I know what a rood-loft is – I thrill at the sight of one. I tap, I jot; I lust for church fittings. I interviewed the late Hugh Hefner 12 years ago, and I’m more excited about a Cotswolds wool church I’ve just seen in Northleach than I was chatting to Hef’s three pneumatic girlfriends, Holly, Bridget and Kendra. Still, after 30 years’ obsessive church-crawling, there are lots of things I don’t know about the inside of a church. Take this new book, The Brass Eagle Lecterns of England, by Marcus van der Meulen.
I knew that eagle lecterns were inspired by St John the Evangelist, whose symbol is an eagle. Because his Gospel begins, “In the beginning was the word,” it made sense to incorporate his eagle symbol into a lectern.
I also knew that the pelican – used for lecterns, too – was a symbol for Christ’s sacrifice, thanks to the altruistic story of it pecking its own breast to produce blood for its young.
There my knowledge about eagle lecterns ended. Van der Meulen’s book filled the enormous gap. Eagle lecterns were also popular because the mythical, double-headed eagle represented Christ’s twin nature, as human and divine; as King of Heaven and Earth.
As so often, Christian iconography has a classical foundation, too: the Greeks saw the eagle as a transformation of Zeus, king of the gods; the Romans used the eagle, wings outspread, as a symbol for victory.
Van der Meulen carefully follows the ups and downs of the eagle lectern in England through the centuries. The first mention of one dates from the 10th century. There was an extraordinary boom in brass eagle lecterns in the late 15th and early 16th centuries – 40 of the metal birds in this slim, illuminating volume date from that period alone. In the medieval church, the eagle looked east, towards the altar, as the priest, too, turned away from the congregation; these days, the eagle normally turns round to face the congregation, as does the priest.

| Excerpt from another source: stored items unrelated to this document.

N 11.172 6.455 18.8
N 6.365 9.155 18.801
N 12.731 9.154 18.799
Al 3.181 1.84 19.404
Ga 6.365 1.847 19.407
Al 9.547 1.84 19.406
Ga 12.731 1.847 19.406
Ga 1.583 4.594 19.405
Ga 4.779 4.594 19.407
Ga 7.95 4.594 19.408
Ga 11.145 4.594 19.407
Ga 3.181 7.361 19.406
Al 6.365 7.355 19.407
Ga 9.547 7.362 19.409
Al 12.731 7.354 19.404
Ga 1.594 10.107 19.407
Ga 4.767 10.108 19.407
Ga 7.962 10.109 19.41
Ga 11.133 10.108 19.408
N 3.182 1.839 21.289
N 9.546 1.839 21.291
N 6.365 7.356 21.293
N 12.731 7.354 21.288
N 6.365 1.878 21.361
N 12.73 1.878 21.359
N 1.556 4.579 21.358
N 4.807 4.579 21.36
N 7.923 4.58 21.361
N 11.171 4.579 21.36
N 3.181 7.392 21.358
N 9.547 7.394 21.363
N 1.622 10.09 21.361
N 4.74 10.092 21.361
N 7.989 10.094 21.365
N 11.105 10.092 21.361
Ga 1.595 0.924 21.967
Ga 4.767 0.924 21.97
Ga 7.963 0.926 21.976
Ga 11.131 0.924 21.971
Ga 3.181 3.671 21.967
Al 6.366 3.677 21.97
Ga 9.546 3.669 21.97
Al 12.73 3.678 21.967
Ga 1.582 6.44 21.968
Ga 4.779 6.442 21.97
Ga 7.949 6.44 21.973
Ga 11.146 6.441 21.97
Al 3.182 9.191 21.97
Ga 6.364 9.186 21.975
Al 9.547 9.194 21.975
Ga 12.729 9.183 21.971
N 1.624 0.937 23.915
N 4.74 0.94 23.919
N 7.99 0.943 23.928
N 11.102 0.94 23.92
N 3.183 3.639 23.914
N 9.544 3.635 23.919
N 6.368 3.675 23.856
N 12.728 3.679 23.852
N 1.554 6.457 23.917
N 4.809 6.46 23.919
N 7.921 6.457 23.925
N 11.173 6.46 23.919
N 12.727 9.148 23.92
N 3.185 9.188 23.857
N 6.364 9.155 23.927
N 9.547 9.196 23.864
Al 3.182 1.839 24.532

The eagle had a tricky time after the Reformation. From 1538, the English Bible had to be displayed for consultation in the nave of the church. Quite often, the eagle lectern was snatched from the chancel and placed closer to the congregation for this purpose. But sometimes the brass eagle wasn’t seen as appropriate, as in Westminster Abbey, where the two lecterns were sold as “monuments to idolatry and superstition”.
There was a brief revival of the brass eagle in the early Stuart period. Then came the Puritan cleansing and the Civil War, when many lecterns were chucked away and others hidden from Oliver Cromwell’s troops.

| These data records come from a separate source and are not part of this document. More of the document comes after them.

O 10.824 1.236 5.514
O 16.348 1.23 5.502
O 21.877 1.235 5.497
O 5.711 3.974 5.54
O 11.24 3.973 5.536
O 16.768 3.97 5.53
O 10.82 6.847 5.528
O 5.292 6.853 5.514
Mg 12.401 -5.621 5.917
Mg 12.43 0.004 5.942
Mg 17.962 0.003 5.934
Mg 23.483 0 5.928
Mg 6.901 5.615 5.941
Mg 12.433 5.614 5.939
Ta 9.664 -2.807 6.001
Ta 15.199 -2.769 5.967
Ta 20.728 -2.805 5.989
Ta 9.671 2.815 6.003
Ta 15.199 2.808 5.996
Ta 20.729 2.81 5.991
Ta 9.667 8.393 5.967
O 19.136 -3.935 6.219
O 8.085 1.679 6.236
O 13.614 1.674 6.237
O 19.14 1.68 6.226
O 8.083 7.284 6.243
O 13.632 -3.958 6.259
O 8.581 -1.183 6.268
O 14.099 -1.183 6.266
O 19.633 -1.185 6.257
O 25.156 -1.185 6.251
O 8.579 4.435 6.268
O 14.108 4.433 6.258
O 10.19 -3.005 7.838
O 15.722 -2.986 7.828
Ca 12.486 -2.556 7.842
Ca 18.037 -2.548 7.836
O 10.192 2.625 7.839
O 15.72 2.624 7.834
O 21.249 2.624 7.829
Ca 12.493 3.06 7.839
Ca 18.021 3.062 7.834
O 10.161 8.33 7.834
Ca 6.943 8.649 7.843
O 11.897 -0.191 7.889
O 17.425 -0.189 7.884
O 22.954 -0.183 7.88
Ca 26.178 0.244 7.865
Ca 9.599 0.255 7.888
Ca 15.124 0.26 7.894
Ca 20.652 0.252 7.877
O 11.894 5.44 7.886
Ca 9.591 5.869 7.9
Ca 15.125 5.867 7.884
O 14.004 -1.14 9.488
O 13.513 1.618 9.459
O 19.038 1.624 9.454
O 14.004 4.484 9.486
Ta 12.419 0.001 9.726
Ta 17.949 0.005 9.722
Ta 12.418 5.616 9.725
Mg 15.184 2.809 9.784
Mg 20.715 2.807 9.776
Mg 9.654 8.41 9.807
O 16.376 1.16 10.184
O 21.904 1.164 10.185
O 11.269 4.041 10.214
O 16.795 4.042 10.213
O 10.844 6.78 10.174
O 12.857 5.722 11.745
La 17.892 2.6 11.788
O 14.735 2.905 11.842
O 20.269 2.895 11.835
La 15.218 5.405 11.791
O 16.743 3.972 13.397

Ca in place of one La atom (Ca21La19Mg20O120Ta20, charge -1), relaxed in r2SCAN+rVV10:
200
Lattice="11.044 -5.6171 7.8633 11.0686 -5.6171 -7.8785 5.5159 11.2341 7.8671" pbc="T T T"
Ta 12.445 -5.611 -6.012
O 10.874 -4.454 -5.552
O 12.888 -5.517 -3.994
La 15.254 -5.815 -3.935
La 6.869 -3.017 -3.938
La 12.428 -3.002 -3.943
O 9.228 -2.709 -3.893
O 10.831 -4.382 -2.364
O 16.358 -4.392 -2.363
O 16.784 -7.268 -2.333
O 5.717 -1.648 -2.334
O 11.251 -1.642 -2.343
Mg 12.469 0.002 -1.957
Mg 12.445 -5.611 -1.934
Mg 17.971 -5.613 -1.933
Ta 9.685 -2.804 -1.877
Ta 15.21 -2.771 -1.899
Mg 6.912 0.002 -1.93
Ta 15.208 2.778 -1.897
O 19.152 -9.553 -1.64
O 14.117 -6.804 -1.61
O 8.095 -3.938 -1.632
O 13.626 -3.942 -1.646
O 3.064 -1.177 -1.595
O 8.587 -1.186 -1.604
O 14.099 -1.198 -1.577
O 13.594 1.701 -1.626
Ca 18.016 -2.554 -0.052
Ca 18.029 -8.173 -0.034
O 11.909 -5.801 0.017
O 17.431 -5.807 0.016
Ca 15.131 -5.339 -0.011
O 10.208 -2.99 -0.037
O 15.723 -2.995 -0.042
Ca 6.97 -2.558 -0.03
Ca 12.52 -2.553 -0.046
O 0.855 -0.184 0.027
O 6.38 -0.191 0.022
O 11.912 -0.182 0.013
O 17.436 -0.176 0.013
Ca 15.133 0.248 -0.007
Ca 4.08 0.257 0.028
Ca 9.61 0.253 0.011
O 10.205 2.624 -0.035
O 15.728 2.614 -0.044
Ca 12.511 3.073 -0.036
O 19.051 -9.608 1.584
O 14.023 -6.737 1.612
O 19.544 -6.75 1.614
O 7.992 -3.991 1.588
O 13.516 -3.988 1.59
O 19.047 -3.993 1.585
O 2.96 -1.133 1.625
O 8.491 -1.133 1.618
O 14.019 -1.126 1.621
O 19.545 -1.13 1.614
O 2.471 1.622 1.6
O 8 1.617 1.588
O 13.519 1.629 1.592
O 19.047 1.627 1.586
O 8.488 4.492 1.628
O 14.017 4.489 1.616
Ta 12.43 0.005 1.85
Mg 20.732 -8.424 1.913
Ta 12.429 -5.615 1.858
Ta 17.957 -5.614 1.852
Mg 9.671 -2.807 1.916
Mg 15.197 -2.807 1.908
Mg 20.73 -2.811 1.913
Ta 6.905 0.003 1.861
Ta 17.958 0.003 1.852
Mg 4.148 2.825 1.932
Mg 9.665 2.815 1.916
Mg 15.198 2.809 1.908
Ta 12.429 5.624 1.856
O 16.806 -7.194 2.347
O 10.857 -4.455 2.317
O 16.387 -4.455 2.317
O 21.924 -4.457 2.318
O 5.756 -1.58 2.35
O 11.28 -1.571 2.348
O 16.808 -1.574 2.343
O 5.331 1.154 2.319
O 10.859 1.164 2.319
O 16.388 1.164 2.322
O 5.78 4.001 2.321
O 11.284 4.042 2.347
O 16.808 4.042 2.341
O 22.341 -7.192 2.35
La 15.234 -5.831 3.922
La 20.777 -5.825 3.91
O 12.876 -5.505 3.877
O 18.406 -5.517 3.873
O 23.982 -5.506 3.86
La 6.862 -3.018 3.93
La 12.387 -3.017 3.925
La 17.913 -3.021 3.923
La 23.46 -3.037 3.921
La 9.711 -0.204 3.932
La 15.235 -0.211 3.928
La 20.773 -0.213 3.921
O 7.35 0.099 3.881
O 12.874 0.104 3.878
O 18.409 0.105 3.873
La 6.846 2.61 3.933
La 12.388 2.598 3.929
La 17.918 2.602 3.921
Ca 4.211 5.346 3.92
La 9.701 5.403 3.917
La 15.242 5.411 3.923
O 7.363 5.704 3.887
O 12.879 5.722 3.877
O 9.224 -2.701 3.98
O 14.75 -2.706 3.973
O 20.272 -2.706 3.97
O 3.71 2.908 3.983
O 9.222 2.903 3.98
O 14.75 2.915 3.974
O 20.281 2.911 3.971
O 10.821 -4.381 5.513
O 16.345 -4.385 5.497
O 21.872 -4.388 5.497
O 11.241 -1.642 5.537
O 16.769 -1.646 5.529
O 22.295 -1.647 5.523
O 10.821 1.235 5.512
O 16.35 1.239 5.499
O 21.877 1.234 5.498
O 11.24 3.97 5.536
O 16.768 3.974 5.529
O 5.245 6.831 5.479
O 10.812 6.851 5.506
O 5.736 3.95 5.571
Mg 12.429 -5.618 5.937
Mg 17.957 0.002 5.936
Mg 23.49 -0.003 5.93
Mg 6.869 5.615 5.925
Mg 12.427 5.619 5.936
Ta 9.672 -2.802 6.003
Ta 15.198 -2.805 5.998
Ta 20.727 -2.807 5.989
Mg 12.43 0.004 5.951
Ta 9.663 2.814 6
Ta 15.2 2.813 5.997
Ta 20.726 2.809 5.992
Ta 9.654 8.427 5.992
O 13.61 -3.935 6.236
O 19.136 -3.937 6.234
O 8.086 1.673 6.243
O 13.612 1.681 6.229
O 19.138 1.677 6.231
O 8.066 7.296 6.236
O 8.581 -1.181 6.274
O 14.112 -1.18 6.258
O 19.635 -1.184 6.258
O 25.167 -1.182 6.258
O 8.576 4.435 6.266
O 14.108 4.436 6.262
O 10.193 -2.992 7.84
O 15.723 -3 7.831
O 10.19 2.628 7.839
O 15.722 2.624 7.835
O 21.241 2.619 7.833
Ca 12.488 3.057 7.838
Ca 18.023 3.057 7.845
O 10.183 8.238 7.833
Ca 6.953 8.682 7.84
Ca 12.499 -2.535 7.853
Ca 18.023 -2.539 7.857
O 11.906 -0.182 7.905
O 17.426 -0.175 7.885
O 22.944 -0.178 7.882
Ca 26.182 0.243 7.865
Ca 9.623 0.252 7.904
Ca 15.122 0.255 7.903
Ca 20.625 0.252 7.899
O 11.892 5.434 7.888
Ca 9.589 5.871 7.883
Ca 15.124 5.873 7.885
O 14.001 -1.159 9.45
O 13.506 1.638 9.436
O 19.021 1.624 9.468
O 14.006 4.489 9.481
Ta 17.902 -0.004 9.747
Ta 12.42 5.616 9.728
Ta 12.466 -0.001 9.762
Mg 15.184 2.792 9.798
Mg 20.7 2.809 9.785
Mg 9.657 8.428 9.787
O 16.351 1.132 10.207
O 21.904 1.167 10.185
O 11.271 4.042 10.221
O 16.803 4.036 10.208
O 10.845 6.779 10.188
O 12.863 5.731 11.746
La 17.868 2.562 11.792
O 20.25 2.913 11.843
O 14.73 2.975 11.842
La 15.226 5.405 11.807
O 16.762 3.96 13.411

The Gothic Revival, the Oxford Movement and the Cambridge Camden Society inspired the Victorian beautification of the church – and the return of the eagle, manufactured in industrial quantities in the 19th century. Many examples you see today in church are Victorian, inspired in style by those 15th and 16th century predecessors.
In other words, the flight of the brass eagle lectern has tracked the path of the Church (both Catholic and Protestant) and the country – through relative medieval serenity, followed by extreme disruption in the Reformation and the Civil War, towards Victorian prosperity and revival.
And what about today? Well, there are still plenty of brass eagle lecterns around in the churches where I hunt, “randy for antique”, at the weekends.
For how much longer? Who knows? Still, the eagle isn’t quite yet ready to fly the coop.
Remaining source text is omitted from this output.